There are some other reasons why insurances costs have been escalating, particularly personal insurance such as life and temporary
disablement.
Unfortunately this reflects our changing health, with lifestyle-related illnesses such as stress, anxiety, obesity and diabetes becoming
more common.
As more of us live sedentary lives with unhealthy diets and insufficient exercise, the number of claims for related illnesses have increased
and therefore the cost of premiums has been rising.
What can you do to get the most from your insurance?
Get healthy
You pay more for personal insurance if you have higher risk factors like smoking and high cholesterol. Increasingly insurance companies will
be offering discounts for members who have lower health risks, and some are even linking this to positive health indicators like achievement
of daily activity targets as measured by devices such as Fitbits.
Compare the risks
Given the compulsory nature of minimum car insurance, most of us can't imagine driving our car without insurance.
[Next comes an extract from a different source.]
Surrogate-model predictions

ferroelectric orthorhombic HfO<sub>2</sub>, Be interstitial next to the Na interstitial (Be<sub>i</sub>–Na<sub>i</sub>)
functional: ML-HSE06 hybrid DFT
remark: shallow levels aren't counted
(3+/+) thermodynamic transition level above the valence band edge: 4.14 eV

The reality is the
aggregate value of our earnings over our lifetime dwarfs the value of our cars – a salary of $60,000 a year between 20 and 60 years of age
is $2.4 million. Yet while most of us would be horrified to write off our car, we don't insure against losing our income.
Reframe
Think about insurance as a win-win; every year you pay your premiums and don't claim it's fantastic that you have lived through the year
healthy, safe and without serious incident. In a year when you have needed to claim, the premium will most likely be a tiny fraction of the
payout you receive.
If you want your insurance to be cost-effective, shop around using comparison websites or an insurance specialist, make sure the insurer has
all your relevant details and that the cover is the right fit for your needs. But by far the biggest impact on your perception of cost will
be taking cover you genuinely believe you need.